Teaching Comparative Government and Politics

Monday, July 08, 2013

Separation of church and state

In Mexico, keeping religion non-political is as important as keeping government non-religious.

Mexican land donation to church draws fire
Cancun, Mexico
A government donation of land to the Roman Catholic church to build a chapel in the Mexican resort city of Cancun is drawing fire in a country sensitive to religious favoritism.

Local officials in other Mexican cities have drawn fire recently for publicly "dedicating" their cities to Jesus Christ and God at religious events, despite the country's long history of religious conflicts, including the 1920s Cristero war in which tens of thousands died.

But the Cancun donation especially angered some residents because the government-owned land was designated for public use…

Mexican law says the government should be non-religious and not show any preference for any one faith…

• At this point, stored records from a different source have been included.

Relaxed structures: Au6AgIn2

The outermost plane of In on both faces of a (100) film of Au6AgIn2 was replaced by Cu, Cd or Sn. The film has 18 atoms in its cell. They relaxed, at the in-plane lattice that an earlier step gave it.

A (100) film of Au6AgIn2, about 9 Å thick, relaxed in PBEsol:
18
Lattice="8.8767 0 0 0 4.0511 0 0 0 20.4583" pbc="T T F"
In 2.884 0 6.423
Au 5.88 0 6.739
Au 0 0 6.781
Au 1.541 2.026 7.912
Ag 4.391 2.026 7.899
Au 7.387 2.026 7.941
Au 2.983 0 9.491
Au 0.03 0 9.624
In 5.971 0 9.554
Au 4.469 2.026 10.834
In 1.533 2.026 10.904
Au 7.421 2.026 10.967
Au 2.949 0 12.517
Au 5.98 0 12.547
Ag 8.829 0 12.559
Au 1.441 2.026 13.719
Au 4.439 2.026 13.677
In 7.322 2.026 14.035

A (100) film of Au6AgIn2, about 9 Å thick, relaxed in r2SCAN:
18
Lattice="8.8767 0 0 0 4.0511 0 0 0 20.4583" pbc="T T F"
In 2.857 0 6.276
Au 5.847 0 6.653
Au 8.856 0 6.679
Au 1.557 2.026 7.818
Ag 4.379 2.026 7.862
Au 7.374 2.026 7.901
Au 3.011 0 9.467
In 5.996 0 9.534
Au 0.068 0 9.588
In 1.558 2.026 10.924
Au 4.506 2.026 10.87
Au 7.449 2.026 10.991
Au 2.936 0 12.558
Au 5.996 0 12.64
Ag 8.818 0 12.596
Au 1.408 2.026 13.805
Au 4.418 2.026 13.779
In 7.295 2.026 14.182

A (100) film of Au6AgIn2, about 9 Å thick, with Cu for the outermost In, relaxed in PBEsol:
18
Lattice="8.8767 0 0 0 4.0511 0 0 0 20.6112" pbc="T T F"
Au 0.022 0 6.886
Au 5.904 0 6.882
Cu 2.83 0 6.982
Ag 4.319 2.026 7.798
Au 1.53 2.026 7.964
Au 7.436 2.026 8.064
Au 3.002 0 9.551
In 5.976 0 9.628
Au 0.05 0 9.747
Au 4.488 2.026 10.864
In 1.537 2.026 10.983
Au 7.44 2.026 11.06
Au 2.998 0 12.547
Au 5.968 0 12.647
Ag 8.758 0 12.813
Cu 7.268 2.026 13.629
Au 1.465 2.026 13.729
Au 4.46 2.026 13.725

A (100) film of Au6AgIn2, about 9 Å thick, with Cu for the outermost In, relaxed in r2SCAN:
18
Lattice="8.8767 0 0 0 4.0511 0 0 0 20.6112" pbc="T T F"
Au 0.013 0 6.81
Au 5.915 0 6.807
Cu 2.806 0 6.904
Ag 4.31 2.026 7.682
Au 1.527 2.026 7.899
Au 7.437 2.026 8.046
Au 3.01 0 9.501
In 5.989 0 9.604
Au 0.061 0 9.761
Au 4.5 2.026 10.851
In 1.551 2.026 11.007
Au 7.449 2.026 11.111
Au 2.999 0 12.565
Au 5.965 0 12.712
Ag 8.749 0 12.93
Cu 7.244 2.026 13.707
Au 1.476 2.026 13.804
Au 4.451 2.026 13.801

A (100) film of Au6AgIn2, about 9 Å thick, with Cd for the outermost In, relaxed in PBEsol:
18
Lattice="8.8767 0 0 0 4.0511 0 0 0 20.6112" pbc="T T F"
Cd 2.915 0 6.566
Au 5.905 0 6.815
Au 0.004 0 6.893
Ag 4.385 2.026 7.896
Au 1.518 2.026 7.995
Au 7.402 2.026 8.04
Au 2.963 0 9.518
In 5.97 0 9.628
Au 0.006 0 9.773
Au 4.444 2.026 10.838
In 1.532 2.026 10.983
Au 7.401 2.026 11.094
Au 2.964 0 12.571
Au 5.957 0 12.617
Ag 8.824 0 12.715
Au 4.442 2.026 13.718
Au 1.467 2.026 13.797
Cd 7.354 2.026 14.045

A (100) film of Au6AgIn2, about 9 Å thick, with Cd for the outermost In, relaxed in r2SCAN:
18
Lattice="8.8767 0 0 0 4.0511 0 0 0 20.6112" pbc="T T F"
Cd 2.906 0 6.47
Au 5.864 0 6.715
Au 0.002 0 6.795
Ag 4.375 2.026 7.85
Au 1.52 2.026 7.931
Au 7.383 2.026 7.957
Au 2.98 0 9.501
In 6.004 0 9.598
Au 0.035 0 9.763
Au 4.473 2.026 10.849
In 1.566 2.026 11.013
Au 7.419 2.026 11.11
Au 2.945 0 12.654
Au 5.958 0 12.681
Ag 8.813 0 12.761
Au 4.44 2.026 13.816
Au 1.425 2.026 13.896
Cd 7.345 2.026 14.141

A (100) film of Au6AgIn2, about 9 Å thick, with Sn for the outermost In, relaxed in PBEsol:
18
Lattice="8.8767 0 0 0 4.0511 0 0 0 20.6112" pbc="T T F"
Sn 2.818 0 6.529
Au 8.78 0 6.819
Au 5.904 0 6.865
Au 1.508 2.026 7.942
Ag 4.385 2.026 7.962
Au 7.387 2.026 8.13
Au 3.056 0 9.533
Au 0.105 0 9.646
In 6.003 0 9.675
In 1.564 2.026 10.936
Au 4.544 2.026 10.965
Au 7.495 2.026 11.078
Au 2.949 0 12.481
Ag 8.823 0 12.649
Au 5.946 0 12.669
Au 1.465 2.026 13.746
Au 4.341 2.026 13.792
Sn 7.256 2.026 14.082
Relaxed point defects in Li5TaO5 (C2/m)

Each is one defect in a periodic cell, named by the atoms that it adds and removes. Nearby atoms may have rearranged, and its site needn't be the most stable one. Unless it was free, the lattice is the bulk crystal's, which may come from another functional.

Rh in place of one Ta atom (Li40O40RhTa7, charge +3, atomic moments summing to 1 μB), loosely relaxed in r2SCAN:
88
Lattice="9.7086 0 0.0067 1.8551 7.9852 -5.4887 -1.8551 7.9852 5.4887" pbc="T T T"
Li 4.4 7.973 -4.689
O 9.703 7.863 -4.549
O 7.5 5.968 -3.7
O 7.55 9.919 -3.689
O 2.553 8.022 -3.633
Li 3.031 5.963 -3.457
Li 7.745 7.937 -3.524
Li 3.114 9.978 -3.489
Rh 10.495 7.841 -2.881
O 5.712 3.993 -2.739
Ta 5.771 5.967 -2.726
O 5.819 7.97 -2.677
Ta 5.815 9.981 -2.738
O 1.079 6.022 -2.538
O 0.823 9.8 -2.415
Li 3.703 3.926 -1.975
Li 3.844 8.013 -2.048
Li 8.505 10.03 -1.959
Li 3.722 12.002 -2.006
Li 8.463 5.878 -1.939
O 8.858 7.82 -1.901
O 8.92 3.986 -1.766
O 4.024 6.053 -1.772
O 4.088 9.959 -1.768
O 8.93 11.99 -1.778
O 1.299 9.024 -1.256
O 6.727 1.954 -0.996
O 1.885 3.919 -0.978
O 6.723 5.939 -0.981
O 6.77 10.007 -0.999
O 1.89 12.015 -0.989
O 6.696 13.962 -1.023
Li 7.098 7.971 -0.865
Li 2.392 1.964 -0.832
Li 7.238 3.944 -0.795
Li 2.423 5.747 -0.822
Li 7.247 11.98 -0.83
Li 2.401 13.983 -0.824
Li 2.583 10.258 -0.726
Li 4.839 1.955 -0.008
Li 0.02 3.88 0.032
Li 4.866 5.983 0.005
Li 9.546 8.115 0.008
Li 4.941 9.983 0.018
Li 0.022 11.991 0.024
Li 4.833 13.959 -0.026
Li 7.269 1.982 0.777
Li 7.347 6.025 0.844
Li 7.246 13.881 0.769
Li 2.522 3.918 0.884
Li 7.356 9.998 0.853
Li 2.514 12.039 0.911
O 3.003 1.912 1.014
O 2.97 6.037 0.96
O 7.835 8.004 0.96
O 3.025 9.949 1.007
O 7.88 12.066 1.041
O 2.962 14.022 1.022
O 7.91 3.772 1.071
Li 2.639 8.003 1.106
O 0.804 7.991 1.717
O 0.815 3.89 1.831
O 5.676 5.953 1.781
O 5.686 10.012 1.808
O 0.82 11.987 1.82
Li 1.209 6.003 1.919
Li 6.031 7.985 1.945
Li 1.227 9.979 1.928
Li 6.072 3.965 1.97
Li 6.057 11.967 1.985
O 8.788 5.995 2.624
O 3.902 3.976 2.668
Ta 3.928 5.969 2.711
O 3.961 7.974 2.712
Ta 8.783 8.014 2.703
O 8.77 9.979 2.703
Ta -0.9 4.113 2.774
Ta 3.94 9.986 2.752
Ta -0.909 11.913 2.77
Li 6.624 5.985 3.513
Li 1.8 7.972 3.522
Li 6.655 9.97 3.52
O 2.187 5.99 3.663
O 7.052 7.96 3.664
O 2.195 9.937 3.688
O -0.024 7.957 4.46
Li 5.288 7.957 4.472
Li -1.789 7.955 5.394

[R]eligion is [a] sensitive theme: Mexico was dominated economically, spiritually and intellectually for centuries by the Catholic church. After the 1910-1917 revolution, strict anti-clerical laws were passed that sparked a 1926-1929 uprising by militant Catholics known as the Cristero War.

While the restrictions were eased in the 1990s, many Mexicans - even those who are nominally Catholic themselves - are wary of any church involvement in politics or public affairs…
See Wikipedia on the Cistero War. (The article is controversial and includes non-objective descriptions.)